I went to see Atomic Blonde twice — in part because, halfway through the first viewing, I realized I wasn’t paying attention to the plot. Not just that: I didn’t really care about the plot. The movie is set in Berlin in November 1989 against the fall of the Berlin Wall. But it’s not telling that story. That story hovers in the background, in a shot of Kurt Loder’s was-he-ever-that-young face on MTV news, in the kids drinking outside doorways, dogs barking at checkpoints. That story of something bigger at stake is present, but not central. You’d have to look past Charlize Theron to see it.
You might not want to.
As MI6 agent Lorraine Broughton, Theron sports a beautiful wardrobe (the ’80s were rarely this elegant) and an even more impressive skill set. She’s sent to Berlin to recover a list and a body. The list includes the identity of a double agent known as Satchel. The body means more to her than her superiors understand.

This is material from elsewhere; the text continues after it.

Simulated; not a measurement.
{"material": "amorphous Ta₀.₈Si₀.₂O₂.₄ on GaN", "family": "amorphous insulators on GaN and silicon carbide", "design": {"channel": "GaN", "host": "Ta", "guest": "Si", "share": 0.2, "nitrogen": 0}, "what": "one periodic stack of amorphous Ta₀.₈Si₀.₂O₂.₄ and GaN(0001), with two interfaces", "formula": "Ga120Ta24H18N120O81Si6", "method": "Quenched from the melt with the learned potential PET-MAD, and partly relaxed in r²SCAN with the channel's inner planes held. The barriers use this stack's line-up, HSE06 edges for the channel, and dielectric-dependent PBE0 edges for the vibrating glass. The channel is two mirrored halves, whose backs are capped with hydrogen and face each other across a gap.", "check_against_measurements": {"summary": "Barriers for holes were compared with 18 photoemission values from three groups, mostly of simple oxides on GaN. A change of insulator within one group's values was 0.63 eV off, against 1.03 eV for predicting no change, but among the metal oxides alone it was hardly better than predicting no change. Barriers for electrons failed the same check (1.6 eV off, no better than no change), and oxynitrides, the interface's own dipole and the other properties are unchecked.", "properties": {"barrier for holes": {"bar": "missed, with an error in a change of 0.63 eV, where 0.5 was allowed and predicting no change gives 1.03", "least_change_taken_as_resolved": "0.65 eV"}}, "failed": {"barrier for electrons": "an error in a change of 1.63 eV, against a bar of 0.50 and 1.60 for predicting no change"}}, "known_limit": "Against 12 measured cases on GaN and SiC, ten of this method's conduction edges were within about 0.8 eV, as often high as low. MgO's was about 3 eV too low, and that of an oxide of Al and Ti 1.5 eV too high. So a change in the barrier for electrons between insulators was no better than predicting none.", "caveats": ["By our own rule, a cell is partly crystallised if its cations' strongest Bragg peak is over half a perfect crystal's. Glassy ones have 0.15 to 0.4 of it, and some lie between.", "The hybrid's gaps of these glasses can miss those of real films by about 2 eV either way. Silica's is 9.9 eV against a measured 8.9 (Afanas'ev and Stesmans, 2000), and MgO's barriers on GaN are 2.3 eV for holes and 0.1 for electrons, against a measured 1.2 and 2.8 (Supardan and colleagues, 2019)."], "against_photoemission": "This very pair wasn't compared. In the check's Ta₂O₅ on GaN, the insulator's conduction edge over the channel's valence edge is 0.78 eV above one group's measured value, and the barrier for holes is 0.44 eV above one group's measured value. This design may miss by another amount.", "quench_ps": 13.8, "partly_crystallised": false, "strongest_bragg_peak_of_the_cations": 0.225, "barriers_ev": {"electrons": 1.334, "holes": 1.565}, "r2scan_gap_at_one_k_point_ev": 2.23, "largest_force_left_ev_angstrom": 0.131, "structure_from_learned_potential": {"lattice_angstrom": [[9.567, 5.524, 0.0], [-9.567, 5.524, 0.0], [0.0, 0.0, 46.002]], "sites_fractional": [["Ga", 0.0002, 0.4979, 0.6123], ["Ga", 0.1671, 0.8321, 0.609], ["Ga", 0.9978, 0.9964, 0.608], ["Ga", 0.1698, 0.3352, 0.6105], ["Ga", 0.3325, 0.6641, 0.6094], ["Ga", 0.334, 0.1635, 0.6096], ["Ga", 0.5019, 0.5019, 0.6083], ["Ga", 0.6672, 0.8305, 0.6083], ["Ga", 0.5024, 0.9995, 0.6113], ["Ga", 0.6673, 0.3332, 0.6103], ["Ga", 0.8331, 0.6648, 0.608], ["Ga", 0.8353, 0.166, 0.6094], ["N", 0.1644, 0.6639, 0.5968], ["N", 0.3367, 0.9984, 0.596], ["N", 0.1662, 0.1656, 0.597], ["N", 0.3323, 0.4978, 0.5951], ["N", 0.5004, 0.8333, 0.5967], ["N", 0.4997, 0.3314, 0.5965], ["N", 0.6674, 0.6654, 0.594], ["N", 0.8347, 0.0008, 0.5953], ["N", 0.6682, 0.1661, 0.5966], ["N", 0.8349, 0.4975, 0.5968], ["N", 0.0016, 0.8332, 0.5947], ["N", 0.0022, 0.3338, 0.5963], ["Ga", 0.1658, 0.6656, 0.554], ["Ga", 0.3342, 0.9997, 0.5536], ["Ga", 0.1667, 0.1671, 0.5537], ["Ga", 0.3329, 0.4995, 0.5532], ["Ga", 0.5, 0.8337, 0.5538], ["Ga", 0.5002, 0.3332, 0.5537], ["Ga", 0.6667, 0.6665, 0.5526], ["Ga", 0.8336, 0.0004, 0.553], ["Ga", 0.6667, 0.1664, 0.5539], ["Ga", 0.834, 0.4993, 0.5539], ["Ga", 0.0003, 0.8333, 0.5528], ["Ga", 0.0006, 0.3339, 0.5539], ["N", 0.0, 0.5, 0.5395], ["N", 0.1667, 0.8333, 0.5395], ["N", 0.0, 0.0, 0.5395], ["N", 0.1667, 0.3333, 0.5395], ["N", 0.3333, 0.6667, 0.5395], ["N", 0.3333, 0.1667, 0.5395], ["N", 0.5, 0.5, 0.5395], ["N", 0.6667, 0.8333, 0.5395], ["N", 0.5, 0.0, 0.5395], ["N", 0.6667, 0.3333, 0.5395], ["N", 0.8333, 0.6667, 0.5395], ["N", 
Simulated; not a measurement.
{"molecule": "CoCl2(NHMe2)", "what": "How dichloro(dimethylamine)cobalt ionises, takes up an electron and breaks into ions, in the gas", "formula": "C2H7Cl2CoN", "ligands": {"NHMe2": "dimethylamine"}, "about": "Each species is calculated as one molecule in vacuum, in its lowest form found. Molecules are chosen to fill series, and some have never been made.", "series": ["The ions of MCl2(NHMe2), in the gas", "The ions of CoCl2L (L neutral), in the gas", "Ions by the loss of Cl from MCl2(NHMe2), in the gas", "Ions by the loss of Cl from CoCl2L (L neutral), in the gas", "Ions by the loss of NHMe2 from MCl2(NHMe2), in the gas", "Ions by the loss of L from CoCl2L (L neutral), in the gas"], "method": {"program": "PySCF 2.15.1, with density fitting. Our own code converges most of its orbitals, by direct minimisation, moves the atoms, and does some of its sums in a faster order.", "structures": "Relaxed in ωB97X-D3(BJ) and def2-TZVP (def2-SVP on C and H past 12 atoms), with core potentials beyond Kr, and with diffuse s and p functions for an anion. Differences of its forces gave the harmonic vibrations.", "search": "A neutral's shapes, conformers and spins were searched with the learned potential OrbMol-v2, and then with DFT. Each ion was relaxed in its likely spins, first in def2-SVP, from the neutral's structure, from forms that the potential proposed and, with up to 8 atoms, from stretched and bent ones. It's the lowest form that any start reached, even if its bonds changed. Other isomers weren't searched for, and may lie lower.", "energies": "Differences of single points on those structures, with all electrons and scalar relativity (X2C), in x2c-TZVPPall with diffuse s, p and d functions (on H, x2c-TZVPall with a diffuse s). Each electronic state is the lowest found in ωB97X-D3(BJ), and the other methods start from it. Open shells are unrestricted, and so is a singlet where that was found to lower it. The main method is ωB97M-V, whose VV10 term is added after convergence, and B2GP-PLYP is a double hybrid. Each species has the spin that is lowest in ωB97M-V,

When she arrives in Berlin, everything immediately goes haywire. Her contact, David Percival (James McAvoy, building his morally-dubious-charming-rogues catalog), has gone feral, as their bosses say. A French woman is following her. And the Russians already know who she is.
These pieces in play, director David Leitch guides Theron through an increasingly violent series of encounters, every one of which does the vital thing action often forgets to do: expanding character. Lorraine is wily, observant, inventive, and fighting for more than she lets on. Leitch, a longtime stunt performer and coordinator, knows what his lead is capable of and how to weave in the work of her stunt double so that you might easily believe Theron took every punch.

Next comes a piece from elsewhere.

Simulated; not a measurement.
{"material": "amorphous B₂Sr₂O₅ on GaN", "family": "amorphous insulators on GaN and silicon carbide", "design": {"channel": "GaN", "host": "Sr", "guest": "B", "share": 0.5, "nitrogen": 0}, "what": "one periodic stack of amorphous B₂Sr₂O₅ and GaN(0001), with two interfaces", "formula": "Ga120Sr26B26H18N120O74", "method": "Quenched from the melt with the learned potential PET-MAD, and partly relaxed in r²SCAN with the channel's inner planes held. The barriers use this stack's line-up, HSE06 edges for the channel, and dielectric-dependent PBE0 edges for the vibrating glass. The channel is two mirrored halves, whose backs are capped with hydrogen and face each other across a gap.", "check_against_measurements": {"summary": "Barriers for holes were compared with 18 photoemission values from three groups, mostly of simple oxides on GaN. A change of insulator within one group's values was 0.63 eV off, against 1.03 eV for predicting no change, but among the metal oxides alone it was hardly better than predicting no change. Barriers for electrons failed the same check (1.6 eV off, no better than no change), and oxynitrides, the interface's own dipole and the other properties are unchecked.", "properties": {"barrier for holes": {"bar": "missed, with an error in a change of 0.63 eV, where 0.5 was allowed and predicting no change gives 1.03", "least_change_taken_as_resolved": "0.65 eV"}}, "failed": {"barrier for electrons": "an error in a change of 1.63 eV, against a bar of 0.50 and 1.60 for predicting no change"}}, "known_limit": "Against 12 measured cases on GaN and SiC, ten of this method's conduction edges were within about 0.8 eV, as often high as low. MgO's was about 3 eV too low, and that of an oxide of Al and Ti 1.5 eV too high. So a change in the barrier for electrons between insulators was no better than predicting none.", "caveats": ["By our own rule, a cell is partly crystallised if its cations' strongest Bragg peak is over half a perfect crystal's. Glassy ones have 0.15 to 0.4 of it, and some lie between.", "The hybrid's gaps of these glasses can miss those of real films by about 2 eV either way. Silica's is 9.9 eV against a measured 8.9 (Afanas'ev and Stesmans, 2000), and MgO's barriers on GaN are 2.3 eV for holes and 0.1 for electrons, against a measured 1.2 and 2.8 (Supardan and colleagues, 2019)."], "quench_ps": 13.8, "partly_crystallised": false, "strongest_bragg_peak_of_the_cations": 0.178, "barriers_ev": {"electrons": 2.21, "holes": 1.368}, "r2scan_gap_at_one_k_point_ev": 1.743, "largest_force_left_ev_angstrom": 0.277, "structure_from_learned_potential": {"lattice_angstrom": [[9.567, 5.524, 0.0], [-9.567, 5.524, 0.0], [0.0, 0.0, 48.296]], "sites_fractional": [["Ga", 0.0054, 0.5016, 0.5749], ["Ga", 0.1695, 0.8415, 0.5825], ["Ga", 0.0058, 0.0005, 0.5785], ["Ga", 0.173, 0.338, 0.583], ["Ga", 0.3473, 0.6749, 0.5864], ["Ga", 0.3398, 0.172, 0.58], ["Ga", 0.5012, 0.496, 0.5811], ["Ga", 0.6748, 0.8322, 0.5804], ["Ga", 0.5076, 0.0062, 0.5819], ["Ga", 0.6705, 0.3281, 0.5788], ["Ga", 0.835, 0.668, 0.5783], ["Ga", 0.8298, 0.1645, 0.5818], ["N", 0.1742, 0.6727, 0.5707], ["N", 0.338, 0.0022, 0.5683], ["N", 0.1718, 0.171, 0.5675], ["N", 0.3384, 0.5059, 0.5689], ["N", 0.5089, 0.8386, 0.569], ["N", 0.5073, 0.335, 0.5665], ["N", 0.6654, 0.6628, 0.5669], ["N", 0.8387, 0.0026, 0.5678], ["N", 0.6699, 0.1644, 0.5654], ["N", 0.8376, 0.5014, 0.5673], ["N", 0.0031, 0.8321, 0.5663], ["N", 0.0005, 0.3317, 0.5684], ["Ga", 0.1705, 0.6699, 0.5278], ["Ga", 0.3347, 0.0007, 0.5277], ["Ga", 0.1679, 0.168, 0.5272], ["Ga", 0.3341, 0.5014, 0.5283], ["Ga", 0.5009, 0.8341, 0.5282], ["Ga", 0.5006, 0.3338, 0.5267], ["Ga", 0.6652, 0.6658, 0.5268], ["Ga", 0.8335, 0.0004, 0.5273], ["Ga", 0.6667, 0.1654, 0.5264], ["Ga", 0.8326, 0.4998, 0.5262], ["Ga", 0.0011, 0.8334, 0.5265], ["Ga", 0.9999, 0.3308, 0.5271], ["N", 0.0, 0.5, 0.5139], ["N", 0.1667, 0.8333, 0.5139], ["N", 0.0, 0.0, 0.5139], ["N", 0.1667, 0.3333, 0.5139], ["N", 0.3333, 0.6667, 0.5139], ["N", 0.3333, 0.1667, 0.5139], ["N", 0.5, 0.5, 0.5139], ["N", 0.6667, 0.8333, 0.5139], ["N", 0.5, 0.0, 0.5139], ["N", 0.6667, 0.3333, 0.5139], ["N", 0.8333, 0.6667, 0.5139], ["N", 0.8333, 0.1667, 0.5139], ["Ga", 0.0, 0.5, 0.4734], ["Ga", 0.1667, 0.8333, 0.4734], ["Ga", 0.0, 0.0, 0.4734], ["Ga", 0.1667, 0.3333, 0.4734], ["Ga", 0.3333, 0.6667, 0.4734], ["Ga", 0.3333, 0.1667, 0.4734], ["Ga", 0.5, 0.5, 0.4734], ["Ga", 0.6667, 0.8333, 0.4734], ["Ga", 0.5, 0.0, 0.4734], ["Ga", 0.6667, 0.3333, 0.4734], ["Ga", 0.8333, 0.6667, 0.4734], ["Ga", 0.8333, 0.1667, 0.4734], ["N", 0.1667, 0.6667, 0.4601], ["N", 0.3333, 1.0, 0.4601], ["N", 0.1667, 0.1667, 0.4601], ["N", 0.3333, 0.5, 0.4601], ["N", 0.5, 0.8333, 0.4601], ["N", 0.5, 0.3333, 0.4601], ["N", 0.6667, 0.6667, 0.4601], ["N", 0.8333, 1.0, 0.4601], ["N", 0.6667, 0.1667, 0.4601], ["N", 0.8333, 0.5, 0.4601], ["N", 0.0, 0.8333, 0.4601], ["N", 1.0, 0.3333, 0.4601], ["Ga", 0.1667, 0.6667, 0.4196], ["Ga", 0.3333, 1.0, 0.4196], ["Ga", 0.1667, 0.1667, 0.4196], ["Ga", 0.3333, 0.5, 0.4196], ["Ga", 0.5, 0.8333, 0.4196], ["Ga", 0.5, 0.3333, 0.4196], ["Ga", 0.6667, 0.6667, 0.4196], ["Ga", 0.8333, 1.0, 0.4196], ["Ga", 0.6667, 0.1667, 0.4196], ["Ga", 0.8333, 0.5, 0.4196], ["Ga", 0.0, 0.8333, 0.4196], ["Ga", 1.0, 0.3333, 0.4196], ["N", 0.0, 0.5, 0.4064], ["N", 0.1667, 0.8333, 0.4064], ["N", 0.0, 0.0, 0.4064], ["N", 0.1667, 0.3333, 0.4064], ["N", 0.3333, 0.6667, 0.4064], ["N", 0.3333, 0.1667, 0.4064], ["N", 0.5, 0.5, 0.4064], ["N", 0.6667, 0.8333, 0.4064], ["N", 0.5, 0.0, 0.4064], ["N", 0.6667, 0.3333, 0.4064], ["N", 0.8333, 0.6667, 0.4064], ["N", 0.8333, 0.1667, 0.4064], ["Ga", 0.0, 0.5, 0.3658], ["Ga", 0.1667, 0.8333, 0.3658], ["Ga", 0.0, 0.0, 0.3658], ["Ga", 0.1667, 0.3333, 0.3658], ["Ga", 0.3333, 0.6667, 0.3658], ["Ga", 0.3333, 0.1667, 0.3658], ["Ga", 0.5, 0.5, 0.3658], ["Ga", 0.6667, 0.8333, 0.3658], ["Ga", 0.5, 0.0, 0.3658], ["Ga", 0.6667, 0.3333, 0.3658], ["Ga", 0.8333, 0.6667, 0.3658], ["Ga", 0.8333, 0.1667, 0.3658], ["N", 0.1667, 0.6667, 0.3526], ["N", 0.3333, 1.0, 0.3526], ["N", 0.1667, 0.1667, 0.3526], ["N", 0.3333, 0.5, 0.3526], ["N", 0.5, 0.8333, 0.3526], ["N", 0.5, 0.3333, 0.3526], ["N", 0.6667, 0.6667, 0.3526], ["N", 0.8333, 1.0, 0.3526], ["N", 0.6667, 0.1667, 0.3526], ["N", 0.8333, 0.5, 0.3526], ["N", 0.0, 0.8333, 0.3526], ["N", 1.0, 0.3333, 0.3526], ["H", 0.3333, 1.0, 0.3315], ["H",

One of the trailers for Atomic Blonde was set to Depeche Mode’s “Personal Jesus,” with every connection of fist and face, knee and ribs, timed to that song’s propulsive rhythm. It was the perfect way to sell the movie’s sometimes cheeky sense of style, but the film’s stellar soundtrack drops wisely back when the focus is on fighting, surviving, getting out. In a long hallway scene, you hear only grunts, screams, breaking glass. Fighters bounce off walls, stagger when trying to rise; hits seem to land with such force that it’s hard to imagine the level of choreographic skill that went into creating the illusion.
Cinematic violence isn’t for everyone, but I’ve always watched fight scenes like a dance: frustrating when you can’t see clearly, when directors cut away or get in too close, but breathtaking when done properly, with skill and finesse. Lorraine fights for her life and her country. She’d walk away if she could, but she can’t. Not yet. And so she fights. She plots, she plans, she makes allies and enemies, but mostly she fights. Effectively, fiercely, and without anyone ever telling her she can’t.
The plot is fine, with a couple of dubious choices best left unspoiled. But I’m not here for the plot. Are you? I’m here for a 41-year-old woman dominating the best action scenes in years. I’m here for a glorious action movie that doesn’t threaten its female star with sexual violence. I’m here for Charlize Theron as a real-life Amazon. I’m here for more of this, please.